I also need a pair of trousers, but that will definitely have to wait till my next fleeting visit to Kiwiland. You need
to be built like one of those sea creatures without bones to fit into Swiss trousers. Either that or Swiss. The trousers
wedge themselves into your crotch so you walk like something’s stuck up your derriere, or they fit perfectly round the
hips but stick out at the waist, so anyone can peer down and view your knickers. I found a great pair of snugly fitted
pants the other week, but I had a bit too much chocolate-induced flab around the thighs to do up the zipper. After a bit
of yanking, I finally got it up halfway, where it promptly broke and left me stuck in a changing room with the store’s
trousers welded firmly to my body. For ten minutes I huffed, puffed, pushed, pulled, sucked in my tummy, went red in the
face, prodded down flesh with one hand, yanked and tugged at the trousers with the other, hopped around from foot to
foot, and generally danced around like a panic-stricken circus act, until eventually I managed to peel the damaged
trousers from my reddened body and flee the shop. (I’m now adding that store to the ever-growing list of places I can’t
return to, such as the fantastic restaurant where a tampon escaped a bag, rolled across the length of the floor and
finally came to rest in the aisle by the door. I still don’t know if I was the culprit or one of my friends.)

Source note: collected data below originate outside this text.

Estimates, from a fitted model

Columns: ML-estimated bandgap [electron volts]; ML-estimated atomic volume [Å³]; ML-estimated dielectric constant ε_∞; ML-estimated thermal conductivity λ [W/(m K)]
Dy<sub>2</sub>CoMn<sub>0.92</sub>Cu<sub>0.08</sub>O<sub>6</sub> is 1.4 11.06 5.3 2.5
Pr0.002Zn0.998O is 3.3 12.06 3.73 38
MnPO3 [C2/m] is 5.5 11.85 2.96 3.7
Rb3CeSb2 is 1.1 42.9 6.9 0.78
Sr<sub>0.6</sub>Ba<sub>2.4</sub>ZnN<sub>2</sub>O is 1.5 21.3 5.5 1.1
In0.87Ga0.13As is 0.49 27.2 12.2 8
Ba<sub>2</sub>Sc<sub>0.8</sub>In<sub>0.2</sub>TaO<sub>6</sub> is 4.4 13.91 4.41 3.7
Cs2Ge2Cd3S8 is 3.1 27.6 4.50 0.8
Yb<sub>2</sub>CoPO<sub>6</sub> is 2.4 11.22 4.02 3.4
Ga0.2In0.8As0.92P0.08 is 0.63 26.6 11.8 6.1
CsPb<sub>2</sub>Cl<sub>3.58</sub>Br<sub>1.42</sub> is 4.1 31.0 4.02 0.32
Ca<sub>7</sub>Tl<sub>4</sub>P<sub>6</sub>O<sub>24</sub> is 4.8 13.82 3.20 1.7
NaCl<sub>0.89</sub>Br<sub>0.11</sub> is 7.9 23.0 2.38 3.3
Li<sub>2</sub>GeAs<sub>0.04</sub>Te<sub>0.96</sub>O<sub>6</sub> is 4.1 10.40 3.22 4.7
CsTbS<sub>1.8</sub>Te<sub>0.2</sub> is 3.1 30.1 4.84 1.3
SrTi<sub>2</sub>FeO<sub>6</sub> is 1.6 11.18 5.8 2.5
K<sub>3</sub>MoO<sub>4</sub>F is 4.7 18.22 2.58 1.4
Zn<sub>3</sub>AsN is 0.8 14.75 11.7 3.4
Rb2NaBiBr6 is 2.5 35.9 3.57 0.35
CsScCd<sub>0.99</sub>Mn<sub>0.01</sub>Se<sub>3</sub> is 2.1 29.5 5.6 0.8
Rb2LiScCl6 [R-3m] is 5.8 26.2 2.84 1.1
Si0.9Sn0.1 is 0.9 21.2 12.7 22
CoFe(BiO<sub>3</sub>)<sub>2</sub> [R3c] is 2.1 12.85 6.4 2.7
K4(ZrS5)3 is 2.4 24.5 5.0 1.8
Ba<sub>2</sub>Sm<sub>0.8</sub>Nd<sub>0.2</sub>InTe<sub>5</sub> is 1.3 35.8 7.5 0.54
EuCdSnO<sub>4</sub> is 2.7 14.00 4.26 3.2
Li<sub>2</sub>Be<sub>2</sub>Si<sub>6</sub>O<sub>15</sub> is 8.3 11.27 2.39 3.6
Cs6Eu2S11 is 1.8 33.1 4.29 0.9
Ge<sub>0.05</sub>Pb<sub>0.95</sub>Se<sub>0.9</sub>S<sub>0.1</sub> is 0.27 28.2 21.3 1.1
Ba<sub>2</sub>GdVO<sub>6</sub> is 3.1 15.89 4.22 2.4
Ba12Ca3N8Sb2 is 1.1 27.6 7.9 1.1
Cs<sub>2</sub>Br<sub>6</sub>Se is 2.2 34.1 4.61 0.50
Within ML-r2SCAN, the BaFe₃(01-15) surface (space group R-3m) is found to have a surface formation energy of 0.8 J m⁻².

the NaCa₃Ni₈O₁₆(302) surface (space group Pm) was studied in ML-r2SCAN, where its surface formation energy equals 1.4 J m⁻².

Within ML-r2SCAN, the Ba₂PdAgSb₂(0001) surface (space group P-6m2) is found to have a surface formation energy of 0.8 J m⁻².

Within ML-r²SCAN+rVV10, the Sr₄Sb₂Se(213) surface (space group I4/mmm) is found to have a surface formation energy of 0.6 J m⁻².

Estimates, from a fitted model

# ML-estimated thermal conductivity [W m⁻¹ K⁻¹]; ML-estimated melting temperature T_m [K]; ML-estimated energy of formation [eV/atom]; ML-estimated Young's modulus [gigapascals]
PtCo3F11: 2.4, 931, -1.95, 70
GaKTe2: 1.3, 1040, -0.82, 29.5
K4SiSe4: 0.8, 987, -1.29, 20.1
La2Te4S11: 0.9, 918, -0.71, 38.0
Tl12Se2S26W: 0.54, 675, -0.25, 23.5
BaFeS4: 1.7, 1195, -1.12, 44.6
Cu3NbS3.95Se0.05: 3.9, 1419, -0.71, 62
Mg2LiGe2: 23, 1129, -0.30, 85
Estimates, from a fitted model

Columns: ML-estimated compression modulus [GPa]; ML-estimated Debye temperature θ_D [kelvin]
O2Br50 is 8.9 112
PdBr3 is 17.2 139
ZrGa4Ti2 is 113 396
YOs4As12 is 146 359
Pt2MgPd2 is 182 275
tungsten monohydride (P63mc) is 254 409
Cr2CSe is 145 440
Ba12Sc14O33 is 114 426
Co3W3N is 360 412
Pt2F6 is 34.8 204
ErP12Os4 is 196 487
NaFeSi2Se6 is 28.4 193
CsSrSb is 18.2 134
KFeI3 is 15.0 123
SrGd4Lu2Se6O28 is 93 345
Tb2WO6 is 153 403
Cd5Ta2O10 is 151 344
Sc0.55Zr0.3F3.45 is 59 439
Fe0.5Mn0.5 (Fm-3m) is 136 455
Yb0.3Lu0.7 is 28.6 141
P2C3 is 30.0 404
Fe2.925Sr0.0324Ca0.0486Lu0.069Al1.9Ge3O12 is 180 611
Ag2.4Cu0.6N is 91 221
Zn10Si3H4O18 is 89 396
Sb4I2O5 is 26.9 187
Ti2AlC0.78N0.22 is 148 700
K0.69Na1.31MgC2O6 is 60 494
Cd3Hg2GeSe7 is 38.9 166
LaPd2In2 is 84 175
Ca(HSe)2 is 20.3 206
TaF2 is 110 284
Zn(MnN)2 is 122 466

Neural-network predictions (not simulated directly).

ML-r2SCAN with HSE06's shift gives a-Se0.82As0.18 (remark: a learned potential made the glass; this method failed a lab check) an estimated optical band gap Eg from the Tauc plot of 1.49 eV.

ML-HSE06 gives MgMoBi in Pnma an estimated band gap of 0.00 eV.

ML-r²SCAN predicts that Tl3Pd on a-HfO2 (remark: a learned potential made the glass) has a rigid work of separation of 0.30 J/m2.

ML-r2SCAN, quasi-harmonic to first order predicts that Hf2CsSb3 in P-4m2 has an average linear CTE at room temperature (r2SCAN) of 13.1 ppm/°C.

Approximate values from a learned model for possibly hypothetical materials (not calculations).

[ML-r2SCAN+U shifted to the HSE06 gap] MnCoF5 in P-1: predicted offset of the absorption onset above the band gap = 0.09 eV
[ML-r2SCAN shifted to the HSE06 gap] Ba6YAlP2O6 in C2/m: predicted offset of the absorption onset above the band gap = 0.13 eV
[ML-r2SCAN+rVV10 shifted to the HSE06 gap] Bi3SiS6 in P-1: predicted offset of the absorption onset above the band gap = 0.34 eV
[ML-r2SCAN shifted to the HSE06 gap] Cs2SrCeO4 in P2/m: predicted offset of the absorption onset above the band gap = 0.35 eV
[ML-r2SCAN+rVV10 shifted to the HSE06 gap] (H3O)ZnCl3 in Pnma: predicted offset of the absorption onset above the band gap = 0.13 eV
[ML-r2SCAN shifted to the HSE06 gap] AgZn2InS4 in Pmn21: predicted offset of the absorption onset above the band gap = 0.08 eV
[ML-r2SCAN shifted to the HSE06 gap] YP5O14 in C2/c: predicted offset of the absorption onset above the band gap = 0.65 eV
[ML-r2SCAN+U shifted to the HSE06 gap] MgCrHf(PO4)3 in Pm: predicted offset of the absorption onset above the band gap = 0.15 eV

A fitted model's guesses for possibly hypothetical materials (not first-principles results):

ML-r²SCAN run on MgTi electrode on a-ZrO₂ (remark: a learned potential made the glass) finished: unrelaxed work of separation = 2.71 J/m^2
ML-r²SCAN run on HfCa electrode on a-Al₂O₃ (remark: a learned potential made the glass) finished: unrelaxed work of separation = 2.76 J/m^2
formula & symmetry & case & functional & remark & result \\
\hline
SbI3 & R-3 & antimony vacancy (V_Sb) & ML-r²SCAN+rVV10 with HSE06 band edges & further charges may be stable & (1+/0) defect level above the top of the valence band 0.71 eV \\
a-Ge0.19As0.2Sb0.05Te0.49Se0.07 & - & - & ML-r²SCAN+D3 & a learned potential made the glass & estimated bandgap energy with band tails omitted 1.05 eV \\
CoGaTe & F-43m & - & ML-r²SCAN & - & estimated bandgap 0.00 eV \\
Ga2SiSe & I-42d & - & ML-r²SCAN+rVV10 & - & static ε_r 14.1 \\
CaWO4 (101) (I41/a) with a NbAs (001) (I41md) overlayer, lattice match 2 & - & - & ML-r²SCAN+rVV10 & this method failed a lab check & work of interfacial separation 1.35 J/m² \\
SnIrSc4 & P21/m & - & ML-r²SCAN & - & formation enthalpy -0.70 eV/atom \\
HfS2 & P-3m1 & Ta on Hf's site, in the growth that favours it most & ML-r²SCAN+rVV10 with HSE06 band edges & further charges may be stable & defect formation energy E^f for a mid-gap Fermi level 0.20 eV \\
single-layer ZrNCl in contact with Zn (0001) & - & - & ML-r²SCAN+rVV10 & - & work of adhesion W_adh for rigid separation 0.31 J/m² \\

| Compound | Symmetry | Functional | Predicted E_gap [eV] |
|---|---|---|---|
| Pd2Ga | Pnma | ML-r2SCAN | 0.0 |
| CsCa6Cd4P4N2 | R-3m | ML-r2SCAN+rVV10 | 0.0 |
Machine-learning estimates for materials that may not exist

We ran ML-PBEsol on orthorhombic VBi₇Cl₂ (Cmmm) and found that its DOS at the Fermi level is 0.30 per eV per atom.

Estimates from a network trained on simulations for real and hypothetical materials

We ran ML-r2SCAN on Ge solute in Co at 600 K and found that its segregation free energy at grain boundaries (ΔF_seg) is -0.32 eV.
We ran an ML model of a dielectric-dependent hybrid with spin–orbit coupling on the junction between SrZr0.25Hf0.75O3 and LaGaO3, coherently strained to (001)-oriented BiAl0.25Sc0.75O3 (remark: this method failed a lab check) and found that its barrier height for electrons going from the first layer to the second layer is -0.25 eV.
We ran an ML model of a learned potential on aluminum silicon strontium oxide glass (Al0.45Si0.35Sr0.2O1.575) and found that its dens. is 2.98 g/cm³.
When interstitial Mg diffusion in NaCl-type magnesium telluride (ion charge: 2, path: the easiest) is calculated with ML-r2SCAN+rVV10 on a learned potential's paths, the diffusion barrier is 0.43 eV.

Ti₁₂SrPt₃ (space group Pmmm) | ML-DFT-r2SCAN | ε2 at 5 eV excluding the intraband (Drude) term: 8.28
Zr2Ti3Cr2Fe21B12 (space group Cmmm) | ML-DFT-r2SCAN | ε2 at 5 eV excluding the intraband (Drude) term: 9.2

A fitted model's guesses for known or invented materials (not calculations)

Formula & Space group & Case & Theory & Remark & Transition level above valence band (+1/0) [eV] \\
\hline
Ba1 Mg3 N4 Ti1 & Cm, #8 & La-on-Ba substitution & ML-HSE06 & further charges may be stable & 2.94 \\
C19H20O & Cmc2_1, #36 & F-on-O substitution & ML-r2SCAN+rVV10 with HSE06 band edges & further charges may be stable & 0.82 \\
antimony selenide (Sb2Se3) & C2/m, #12 & Br-on-Se substitution & ML-HSE06 & further charges may be stable & 0.82 \\
Fe1 Pt1 Sn2 Ta2 & I-42d, #122 & N-on-Sn substitution & ML-r2SCAN with HSE06 band edges & further charges may be stable & 0.35 \\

Zn2MgTe3 (Cc), (010) surface plane / ML-r2SCAN+rVV10 / E_vac − E_VBM: 5.67 eV
Gd3Si5/c-BN(001) metal-semiconductor junction / ML-DFT (r2SCAN) / interface energy: 3.13 J/m^2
Formula & Space group & Functional & Valence spin splitting [meV] \\
\hline
CsK$_{2}$LaF$_{6}$ & R3, no. 146 & ML-r2SCAN with spin–orbit coupling & 9.84 \\
Sr2Cu2TeO6Br2 & P21/c & ML-r2SCAN with spin–orbit coupling & 0.00 \\
K$_{3}$GaSe$_{3}$ & P2$_{1}$/c, no. 14 & ML-r2SCAN with spin–orbit coupling & 0.00 \\
RbNa$_{2}$B$_{6}$O$_{10}$F & P2$_{1}$2$_{1}$2$_{1}$, no. 19 & ML-r2SCAN with spin–orbit coupling & 0.08 \\
KLi$_{3}$(NH$_{2}$)$_{4}$ & P1, no. 1 & ML-r2SCAN with spin–orbit coupling & 0.02 \\
TiMnO$_{4}$ & Cmc2$_{1}$, no. 36 & ML-r2SCAN with spin–orbit coupling & 0.02 \\
Al4ZnCu3O10 & I-4m2 & ML-r2SCAN with spin–orbit coupling & 0.01 \\
Rb$_{2}$CuAsO$_{4}$ & P2$_{1}$, no. 4 & ML-r2SCAN with spin–orbit coupling & 0.79 \\
KCuNbO$_{4}$ & P6$_{3}$, no. 173 & ML-r2SCAN with spin–orbit coupling & 3.02 \\
SrYO(BO3) & Amm2 & ML-r2SCAN with spin–orbit coupling & 0.02 \\
CsRb$_{7}$Ca$_{8}$Ag$_{8}$Se$_{16}$ & Pc, no. 7 & ML-r2SCAN with spin–orbit coupling & 0.00 \\
KNaCeS$_{3}$ & P2$_{1}$/m, no. 11 & ML-r2SCAN with spin–orbit coupling & 0.00 \\
CrH$_{7}$C$_{6}$NO$_{3}$ & Pca2$_{1}$, no. 29 & ML-r2SCAN with spin–orbit coupling & 0.01 \\
Rb4PaNb3O12 & Im-3m & ML-r2SCAN with spin–orbit coupling & 0.00 \\
ZnGeSe$_{3}$ & I-42d, no. 122 & ML-r2SCAN with spin–orbit coupling & 0.17 \\
Mg2PdO4 & P4122 & ML-r2SCAN with spin–orbit coupling & 6.30 \\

* CdBeS2 (Pmn21, orthorhombic): ML-r2SCAN mean longitudinal polar phonon 45.3 meV
* Ba35Ca5P24F8 (P-1, triclinic): ML-r2SCAN+rVV10 and r2SCAN mean longitudinal polar phonon 26.1 meV
* Sr2CdAs2 (P2, monoclinic): ML-r2SCAN+rVV10 and r2SCAN mean longitudinal polar phonon 23.0 meV
* LiTlPaS3 (Cmcm, orthorhombic): ML-r2SCAN mean longitudinal polar phonon 24.8 meV
* Zn3(NaO3)(OH)3 (P63/m, hexagonal): ML-r2SCAN mean longitudinal polar phonon 53.9 meV
* AgTcF5 (C2/c): ML-r2SCAN mean longitudinal polar phonon 39.4 meV
* CsGaH4 (Pnma, orthorhombic): ML-r2SCAN mean longitudinal polar phonon 32.4 meV
* Ba4In2S2Se5 (P4/mbm, tetragonal): ML-r2SCAN+rVV10 and r2SCAN mean longitudinal polar phonon 21.8 meV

And then there are my feet. They are different sizes, which presents problems from the outset. But sometimes I wonder if
I have razorblades for toes. My socks are so holy they belong in a Church. I have this unfortunate habit of buying shoes
with soles that detach within a couple of weeks. I bought some of that super-strong glue once to fix my footwear, and
promptly glued my fingers together instead. I want to buy some knee-high boots which are all the rage over here, but I
don’t know how well they’ll go down in N.Z., where such footwear was more popular on K-Road than in K-Mart when I used
to live there.
Revealing my midriff is a bit of a problem too. Take my advice: never go to an Australian beautician training school to
get your belly button pierced. Not unless you want to spend ten minutes trying to relax the shaking trainees as they try
to stick a bit of metal through your belly, only to have it fall out four weeks later and leave a scar that’s still
there three years down the track.
As for the physical act of shopping, it’s a nightmare in Geneva. No matter how often you politely ask other shoppers to
let you pass, they will blatantly refuse to make way on footpaths and aisles. A friend who had the misfortune to be
constrained to a wheelchair for a couple of weeks found this out the hard way. She had to literally stick her good leg
in the air and ram into shoppers to get them to move.
But all is not lost. I suppose I could always dye my hair purple and buy some really flamboyant gear. Make a Fashion
Statement. Set My Own Trends.
Put a Bag on My Head.
Or I could consider what really matters: that true beauty comes from within. Life would just be an awful lot easier if
the gorgeous people on the street knew that.